For me, learning how to talk on the radio was a difficult element of my training. And I know from talking to other pilots, I’m not alone. I would always put undue pressure on myself because of wanting to communicate the right way, but more than anything, I wanted to sound like the polished pros I was used to hearing on LiveATC. I rarely heard anyone fumble. And those confident airline voices always had a knack for communicating in two words what would take me five or more.
I learned at a pilot controlled field, so when we flew to the big city to practice landings at a towered field, I often fumbled my way through the communication. My flight instructor suggested that I invest in an aviation scanner and listen to other pilots in the local area. My process was to listen to the ATC transmission and then try to repeat it back. This annoyed the heck out of my roommate, but it made me much more confident when I had to fly into controlled airspace.
The lack of radio confidence can be just as dangerous a distraction on the flight deck as electronics or a needy passenger. It can create unnecessary barriers when planning flights or even have you thinking twice about asking for assistance so this is just as much about safety as it is enjoyment and utility.
One of the limitations I experienced while listening to a scanner was the reception range. I would consistently hear transmissions at my home airport within 5-10 miles of my location, but I wanted to reach the towered field further down the road. After talking to some local pilots, I learned a few tricks that helped to double range and my learning. Here are a few if you choose to invest in a scanner:
- Location, Location, Location
Transmission reception is highly dependant upon line of sight. When we are flying at 10,000 feet, there are few obstructions that interfere with radio transmissions. But on the ground, trees, buildings, hills, power lines, etc. will affect incoming radio waves. The rule of thumb: the higher you can position the antenna, the better your range. The same receiver picking up traffic 10 miles in one direction may now reach 20 miles in all directions when elevated with unobstructed views.

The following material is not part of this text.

and spins, at each charge within 0.5 eV of the lowest in r²SCAN. HSE06's and rev-vdW-DF2's formation energies haven't been checked against measurements. HSE06's value rests on elemental Y, and a hybrid is poorly suited to a metal with partly filled d bands.", "r²SCAN": {"program": "VASP, shifted towards our DFT code", "charge": 2, "energy_eV": 5.32}, "HSE06": {"program": "our DFT code", "charge": 2, "energy_eV": 4.96, "by_charge_with_fermi_level_at_valence_band_top_eV": {"+2": -0.69, "0": 6.89}}, "rev-vdW-DF2": {"program": "VASP, shifted towards our DFT code", "charge": 2, "energy_eV": 5.56}, "agreement": {"on_the_sign": "they agree", "spread_eV": 0.6, "spread_as_percent_of_the_mean_size": 11}}, "explaining_quantities": {"about": "These are for the first supercell, and the charges that came out stable, except those whose energy is only an estimate. Each functional relaxes from the last one's structure, and stops once it's predicted to gain under 8 meV more, so distances may be a few hundredths of an Å off its own minimum, or still the last one's. One k-point can split bonds that should be equal, by as much as 6% for a soft centre in a narrow gap, and so a splitting of that size doesn't show a real distortion. A guest's move off its site may be false too. Of 364 states in cubic crystals that ended on their sites in r²SCAN in two other supercells, one with four k-points, 33 lie over 0.1 Å off in a cell like this one, and three by 0.3 to 0.9 Å. Orbitals are Kohn–Sham ones at the supercell's one k-point, which misses the band edges, and count from that functional's own valence-band top with no correction for the cell's charge, so they aren't transition levels. The nearest atoms needn't all be bonded.", "host_band_edges_on_r²SCAN's_structure_with_the_mean_potentials_aligned": {"r²SCAN": {"valence_band_top_eV": 0.0, "conduction_band_bottom_eV": 4.67}, "HSE06": {"valence_band_top_eV": -0.74, "conduction_band_bottom_eV": 4.92}}, "host_static_permittivity_in_r²SCAN_principal_values": [12.8, 12.8, 12.8], "r²SCAN": {"moments_and_shares": "within VASP's atomic spheres", "nearest_atoms_of_the_replaced_atom_Å": {"O": [2.25, 2.25, 2.27, 2.27, 2.33, 2.33]}, "by_charge": {"+2": {"nearest_atoms_Å": {"O": [1.57, 1.57, 1.59, 1.59, 3.02, 3.03]}, "guest_off_its_site_Å": 0.43, "largest_move_of_a_host_atom_Å": 0.9, "the_cell's_moment_μB": 0, "highest_filled_orbital": {"eV": 0.19, "percent_on_the_guest": 0}, "lowest_empty_orbital": {"eV": 4.59, "percent_on_the_guest": 2}}, "0": {"nearest_atoms_Å": {"O": [1.67, 1.68, 1.68, 2.89, 2.92, 3.19]}, "guest_off_its_site_Å": 0.45, "largest_move_of_a_host_atom_Å": 0.62, "the_cell's_moment_μB": 0, "highest_filled_orbital": {"eV": 1.68, "percent_on_the_guest": 35}, "lowest_empty_orbital": {"eV": 4.98, "percent_on_the_guest": 2}}}}, "HSE06": {"moments_and_shares": "Hirshfeld's and Voronoi's, in our DFT code", "nearest_atoms_of_the_replaced_atom_Å": {"O": [2.25, 2.25, 2.27, 2.27, 2.33, 2.33]}, "by_charge": {"+2": {"nearest_atoms_Å": {"O": [1.56, 1.56, 1.58, 1.58, 3.04, 3.04]}, "guest_off_its_site_Å": 0.43, "largest_move_of_a_host_atom_Å": 0.91, "the_cell's_moment_μB": 0, "highest_filled_orbital": {"eV": 0.17, "percent_on_the_guest": 0}, "lowest_empty_orbital": {"eV": 5.71, "percent_on_the_guest": 1}}, "0": {"nearest_atoms_Å": {"O": [1.66, 1.67, 1.67, 2.91, 2.94, 3.23]}, "guest_off_its_site_Å": 0.47, "largest_move_of_a_host_atom_Å": 0.64, "the_cell's_moment_μB": 0, "highest_filled_orbital": {"eV": 1.95, "percent_on_the_guest": 45}, "lowest_empty_orbital": {"eV": 6.03, "percent_on_the_guest": 1}}}}, "DD-RSH-CAM": {"moments_and_shares": "Hirshfeld's and Voronoi's, in our DFT code", "nearest_atoms_of_the_replaced_atom_Å": {"O": [2.25, 2.26, 2.27, 2.27, 2.32, 2.32]}, "by_charge": {"+2": {"nearest_atoms_Å": {"O": [1.54, 1.54, 1.56, 1.56, 3.06, 3.06]}, "guest_off_its_site_Å": 0.44, "largest_move_of_a_host_atom_Å": 0.93, "the_cell's_moment_μB": 0, "highest_filled_orbital": {"eV": 0.22, "percent_on_the_guest": 0}, "lowest_empty_orbital": {"eV": 7.19, "percent_on_the_guest": 1}}, "0": {"nearest_atoms_Å": {"O": [1.63, 1.63, 1.64, 2.97, 2.99, 3.32]}, "guest_off_its_site_Å": 0.52, "largest_move_of_a_host_atom_Å": 0.7, "the_cell's_moment_μB": 0, "highest_filled_orbital": {"eV": 2.48, "percent_on_the_guest": 50}, "lowest_empty_orbital": {"eV": 7.49, "percent_on_the_guest": 1}}}}}, "structure": {"host": {"relaxed_in": "r²SCAN", "relaxed_by": "our DFT code", "cell": {"a": 10.609}, "sites": [["Y", "8a", 0, 0, 0], ["Y", "24d", 0.2826, 0, 0.25], ["O", "48e", 0.0983, 0.1408, 0.6299]], "starting_structure": "a measured one from the Crystallography Open Database"}, "defect_in_r²SCAN": {"supercell_vectors_Å": [[0.0, 0.0, -10.609], [0.0, 10.609, 0.0], [10.609, 0.0, 0.0]], "the_16_nearest_atoms_from_the_guest_by_charge_Å": {"+2": [["O", 0.8, -0.94, 0.96], ["O", 0.82, 0.93, -0.96], ["O", -0.96, -0.87, -0.92], ["O", -0.96, 0.88, 0.91], ["O", 1.9, 1.77, 1.54], ["O", 1.9, -1.77, -1.55], ["Y", 0.16, -2.35, -2.68], ["Y", 0.16, 2.36, 2.68], ["Y", -2.58, -0.04, 2.68], ["Y", -2.58, 0.04, -2.68], ["Y", -2.57, -2.69, -0.31], ["Y", -2.58, 2.69, 0.31], ["Y", 2.75, -2.63, 0.23], ["Y", 2.75, 2.64, -0.23], ["Y", 2.77, -0.11, -2.64], ["Y", 2.77, 0.12, 2.64]], "0": [["O", -1.06, -0.92, -0.9], ["O", -1.09, 0.86, 0.95], ["O", 0.7, -1.05, 1.12], ["O", 1.81, 1.86, 1.27], ["O", 1.84, -1.56, -1.65], ["O", 1.51, 1.77, -2.19], ["Y", 0.11, 2.44, 2.49], ["Y", 0.12, -2.19, -2.8], ["Y", 2.69, 0.23, 2.43], ["Y", -2.62, 0.07, 2.54], ["Y", 2.68, -2.51, 0.08], ["Y", -2.63, -2.58, -0.46], ["Y", -0.02, -2.86, 2.47], ["Y", -2.59, 2.78, 0.16], ["Y", -2.6, 0.18, -2.83], ["Y", 2.66, 2.73, -0.56]]}}}, "notes": {"on all the methods": ["Charges from +2 to 0 were calculated, in a supercell of 80 atoms whose images lie 10.6 Å apart. There, at one mean-value k-point, away from Γ, VASP relaxed 48 defect structures with PBEsol, and then, with r²SCAN, the best at each charge that the defect held. A relaxation stops, often at its first step in the second functional, once it is predicted to gain under 4 meV more in the first or 8 meV in the second, and that gain is counted. One that runs out of steps may have up to 50 meV left. The size correction (after Kumagai and Oba) uses a static permittivity of 12.8. Of the structures in PBEsol, 24 began from random distortions on the reported site, at charges of +2 and 0. Where PBEsol left other forms near the best there, the lowest few were relaxed in r²SCAN too. That stage found no clearly lower state that is counted. Each of two sites of Y had its own search through the charges. The numbers here are for the site Y2, on which the defect costs least in r²SCAN, to within 0.05 eV, at a charge of 0.", "No run was made at a negative charge, since the search stops where PBEsol shows no level of the defect's own for more electrons, so such a state isn't ruled out.", "The levels on the other site are only for information, and are from r²SCAN's energies in the first supercell, counted from HSE06's valence-band top. On Y1 it costs 1.71 eV more in mid-gap, and has (+2/+1) at 2.66 eV; (+1/0) at 2.70 eV.", "Only the nearest neighbours are listed, so longer bonds may be left out.", "An element's sites are numbered in the order in which the structure lists them.", "Every value leaves out spin–orbit coupling, which in r²SCAN hardly changes the host's gap.", "The host was relaxed with its symmetry kept. On a coarser k-mesh that both codes took, VASP's gap with the supercell's PAW files differs from our DFT code's in HSE06 by −0.007 eV (−0.1%), and in DD-RSH-CAM by −0.018 eV (−0.3%).", "DD-RSH-CAM's share of exact exchange comes from the electronic permittivity in r²SCAN, and wasn't made self-consistent. Fitted to the screening in the random-phase approximation on r²SCAN's bands, its inverse range is 1.37 Å⁻¹.", "The search can still miss a lower structure. In 91 settled defects of a random sample, twelve further random starting structures at each charge that they held lowered the least energy at some Fermi level by over 0.1 eV in 11, in r²SCAN's first supercell. The median of those falls was 0.4 eV (17% of the gap), and the largest 1.9 eV. One of them proved to be only scatter in the size correction, and at least one more didn't hold in the larger supercell. Counting unstable charges too, 27 of 424 states fell by over 0.1 eV. This record's values include no such further search.", "To scale any error here, 0.1 eV is 1.8% of this crystal's gap in HSE06. The tests and other runs of ours that the methods' notes cite mostly used earlier builds of the programs."], "on r²SCAN": ["Aligned by the mean electrostatic potential, HSE06's valence-band top lies 0.74 eV below r²SCAN's, and its conduction-band bottom 0.24 eV above r²SCAN's, whose gap is 4.67 eV with the supercell's settings. Unless it is said below, a deep level stays put while those edges move, so its depth changes by that edge's shift.", "With r²SCAN, VASP also relaxed the states that are stable or nearly so in a larger supercell, of 160 atoms whose images lie 15.0 Å apart, and corrected them likewise. That changed their energies by −0.01 eV at +2, +0.05 eV at +1 and +0.03 eV at 0. The results include those changes, while the structures are the first cell's. Any other charge takes the change of the nearest one that was repeated. Counting from the valence-band top, the first cell alone gave (+2/0) at 3.70 eV.", "The level (+2/0) takes more than one electron at once (negative U), and there the charge +1 lies 0.84 eV higher.", "At a charge of +2, it has 4 O at 1.58 Å, where Y had 6 O at 2.25 to 2.33 Å (of which 2 O are now 3.02 Å away), and lies 0.4 Å off the site, and 2 O atoms have moved 0.9 Å towards the defect's site. At a charge of 0, it has 3 O at 1.68 Å, where Y had 6 O at 2.25 to 2.33 Å (of which 3 O are now 2.89 to 3.19 Å away), and lies 0.4 Å off the site.", "O₂ is taken as no richer than at 1000 K and 1 bar, and all else is at 0 K. With the Fermi level less than 1.97 eV above the valence-band top its energy is below zero, so it would form until it had pushed the Fermi level back.", "HSE06 often makes so wide a gap too narrow, by a few tenths of an eV or, in the widest, by over 2 eV, so levels may lie further from one edge or both than is given, and one just inside the true gap may be missed. The edges' error also passes into the formation energies of charged states, and of those with a shallow or localised carrier.", "The chemical potentials rest on energies at 0 K in r²SCAN, by our DFT code, of the elements, the host and any competing phases, each relaxed within its symmetry and searched for lower magnetic states in small cells. Those phases were picked from lists of known and predicted crystals by earlier calculations and learned potentials' estimates, so one may have been missed. Unmeasured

- Bigger is better most of the time
Not all antennas are created equally. Some are tuned for specific bands while others are designed to receive a wide swath of radio signals. Most aviation antennas are the latter. The most popular antennas used for scanners are referred to as discone antennas with lots of arms radiating out in many directions and are normally mounted above the roof of your building. While this will certainly pick up more than a single wire antenna, don’t expect four times the reception distance. Location is much more important than antenna type.
- Minimize interference
Most avionics shops have hundreds of stories about chasing down that annoying little pulsing hum in older airplanes, only to find that the shielding on the wire used to the cigarette lighter plug wasn’t sufficient for our modern demands. Here are the top five modern conveniences that may create interference with ground based receivers:
- Computers, phones
- Fluorescent light bulbs
- AC/DC adapters
When in doubt, try to keep your receiver and antenna away from these items.
Finally, my recommendations for ground-based antennas:
Deluxe Base Station Antenna – most popular for roof mounting. Most people are mounting this to a steel pipe and running the wire down the middle. Note: the longer the wire, the more possibility for signal loss. Try to keep the distance from antenna to receiver under 50 feet.
Thru-Glass Mobile Antenna – designed for mobile use in a vehicle. The antenna mounts to the outside of a window with an adhesive pad. The opposite side is attached inside the vehicle. This works pretty well when the glass is relatively thin and you don’t want to permanently mount something on your car. Home use is hit or miss, as double paned windows leaves a fairly large gap between the two pads.
Extension Cables – best thing you can do to improve reception is improve your location. A simple extension cable and some zip ties will do wonders for improving your current antenna’s reception capabilities.